IVAS 1.2 will include a new form factor to address “physiological impacts identified during testing, a lower profile heads-up display with distributed counterweight to improve user interface and comfort,” and software upgrades to increase reliability and reduce power usage, the release said.

“IVAS … I think that is one of the most transformational things that we’re doing,” McConville said. “It’s not quite where we need it yet.”

Instead of giving up on programs like IVAS that have fallen behind, the Army must continue to put the work in to reach its modernization goals, he added.

“Some of the systems are not completely ready for primetime,” McConville said. “But we should not give up on them because … it's going to be transformational when we get that system.

“Eventually, if we stay consistent and persistent with IVAS” and continue to innovate and evolve the system, “that will come to a point where we wonder how we ever did business before,” he said.

It may take time, but the Army must be on the “leading edge of technology,” McConville added.

“We have to be lethal, we have to give our soldiers the absolute best gear so when we go into a conflict, they have an advantage,” he said.

These programs won’t stop when the systems get into the hands of soldiers, McConville said. Like Apache helicopters and Abrams tanks, the Army will “incrementally improve” these technologies to stay ahead of the game.

“We're trying to transform these systems so they go a lot faster, a lot further, and then we take advantage of convergence,” he said. “That is the secret sauce: get these systems into the right place at the right time, at the speed of relevance.”

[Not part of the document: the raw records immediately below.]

crystal  case  method  remark  reaction energy of the ligand's uptake [eV]
α-AlF3(01-12) at its fivefold site  reaction Al(C2H5)2* + F* + C2H6(g) → Al(C2H5)3* + HF(g) at a top Al atom (originally bonded to 5 F), 1.92 nm² cell  ωB97M-V//r2SCAN+rVV10  not checked against measurements; a state may be metastable  2.55
amorphous-phase Al₂O₃, θ(F) = 7.2 nm⁻²  reaction Al(acac)2* + F* + Hacac(g) → Al(acac)3* + HF(g) at a top Al atom (originally bonded to 2 O and 2 F), cell area 1.11 nm²  rev-vdW-DF2//r2SCAN+rVV10  not checked against measurements; a state may be metastable; crowded by its periodic images; one patch of a glass that a learned potential made; the surface is metastable, as it has a lower form  0.40
amorphous-phase HfO₂, θ(F) = 6.7 nm⁻²  reaction Hf(CH3)3* + F* + Al(CH3)3(g) → Hf(CH3)4* + AlF(CH3)2(g) at a top Hf atom (originally bonded to 5 F and 1 O), cell area 1.19 nm²  rev-vdW-DF2//r2SCAN+rVV10  not checked against measurements; a state may be metastable; one patch of a glass that a learned potential made; the surface is metastable, as it has a lower form  1.17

Computed values

We ran HSE06 with spin-orbit coupling on NaBiSe2 in P41212 and found that its calculated band gap is 0.93 eV. We ran r2SCAN on Cs2ZrO3 in Cmcm and found that its net magnetic moment is 0.00 μB/atom.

As the Army works toward these modernization goals and readies its soldiers for multi-domain operations, the war in Ukraine is giving the service insight into what a future fight could look like, McConville said.

“You have to [do] combined arms, and no system alone is going to be effective,” he said. “You don’t want to present an adversary just one dilemma … you want to throw a bunch of balls at their heads.

“All these lessons are being learned in Ukraine, and the Ukrainians are doing a great job,” he added.

One particular lesson from Ukraine is the importance of precision fires, McConville said, pointing to the country’s use of the High Mobility Artillery Rocket System, or HIMARS, which he called a “game-changer.”

“I would argue those are going to be very effective in a future conflict,” he said. “The Ukrainians have been very innovative on how do you locate targets, and how do you bring precision fires at range in a timely manner?”